Excerpted text:
******

This column was written by Reuben F. Johnson.


According to yesterday's news, the controversial deal that would have had a United Arab Emirates firm, Dubai Ports World, take over the management of six major U.S. ports is now dead. The Dubai-based firm has decided, in the face of congressional opposition and an almost endless campaign of inflammatory and polemical grandstanding by some members of Congress, to withdraw from the deal.

One of those leading the pack in denouncing the DP World bid was New York Senator Hillary Rodham Clinton. Her opposition to this UAE company has been only slightly short of hysterical, including at one point an analogy to the national security concerns that faced the United States in 1957 with the launch of the world's first satellite, Sputnik, by the Soviet Union.

It is both amusing and ironic that the junior senator from New York chose a moment in aerospace history as the analogy that justified her decision on this issue. However, one wonders what her husband and the rest of his administration were thinking when another moment in aerospace history occurred during the waning days of his administration.

Early in 2000 and well before the presidential election that placed the current occupant in the White House the Clinton administration signed off on a contract that permitted the UAE Air Force to purchase 80 Lockheed Martin F-16E/F Block 60 model fighter aircraft.

******

Exercise A:
Using the column on the Dubai Ports World deal, answer these short questions:
(i) How many major U.S. ports would the firm have managed under the deal?
(ii) Which satellite was part of the analogy made by the New York senator?
(iii) How many fighter aircraft did the contract permit the UAE Air Force to purchase?
Exercise B:
List every person named in the column on the Dubai Ports World deal, along with every four-digit year it gives.

******

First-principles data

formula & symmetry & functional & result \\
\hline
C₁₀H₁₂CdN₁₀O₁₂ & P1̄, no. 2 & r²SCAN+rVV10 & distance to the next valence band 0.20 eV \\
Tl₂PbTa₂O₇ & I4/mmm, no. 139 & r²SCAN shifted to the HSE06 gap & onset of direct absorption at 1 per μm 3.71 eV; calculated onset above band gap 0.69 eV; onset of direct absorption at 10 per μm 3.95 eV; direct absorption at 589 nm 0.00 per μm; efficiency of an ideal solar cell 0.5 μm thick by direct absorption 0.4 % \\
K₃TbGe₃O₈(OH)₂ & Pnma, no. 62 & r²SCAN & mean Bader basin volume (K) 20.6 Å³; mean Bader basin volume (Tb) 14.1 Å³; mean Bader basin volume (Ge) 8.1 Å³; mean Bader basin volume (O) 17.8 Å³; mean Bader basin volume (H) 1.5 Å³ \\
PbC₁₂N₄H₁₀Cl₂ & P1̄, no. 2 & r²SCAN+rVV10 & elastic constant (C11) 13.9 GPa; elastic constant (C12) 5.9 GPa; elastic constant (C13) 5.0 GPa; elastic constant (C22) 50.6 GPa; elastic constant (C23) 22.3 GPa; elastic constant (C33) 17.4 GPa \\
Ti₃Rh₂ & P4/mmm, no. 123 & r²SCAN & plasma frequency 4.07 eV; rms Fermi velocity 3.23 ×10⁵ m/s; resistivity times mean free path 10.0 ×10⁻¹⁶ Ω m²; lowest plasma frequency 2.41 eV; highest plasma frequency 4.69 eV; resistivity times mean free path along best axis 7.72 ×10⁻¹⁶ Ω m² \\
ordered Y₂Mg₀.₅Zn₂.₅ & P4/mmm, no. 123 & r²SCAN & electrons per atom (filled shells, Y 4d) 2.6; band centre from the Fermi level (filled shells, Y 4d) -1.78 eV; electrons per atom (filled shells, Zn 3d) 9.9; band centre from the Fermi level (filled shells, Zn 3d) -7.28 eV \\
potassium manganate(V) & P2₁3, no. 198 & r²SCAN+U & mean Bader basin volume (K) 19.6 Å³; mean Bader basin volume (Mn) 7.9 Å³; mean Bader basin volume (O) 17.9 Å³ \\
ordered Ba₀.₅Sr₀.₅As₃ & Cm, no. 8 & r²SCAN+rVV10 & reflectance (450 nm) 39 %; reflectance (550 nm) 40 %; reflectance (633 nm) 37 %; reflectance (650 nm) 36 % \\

******

Task output A:
(i) Six
(ii) Sputnik
(iii) 80

Task output B:
People: Reuben F. Johnson; Hillary Rodham Clinton
Years: 1957; 2000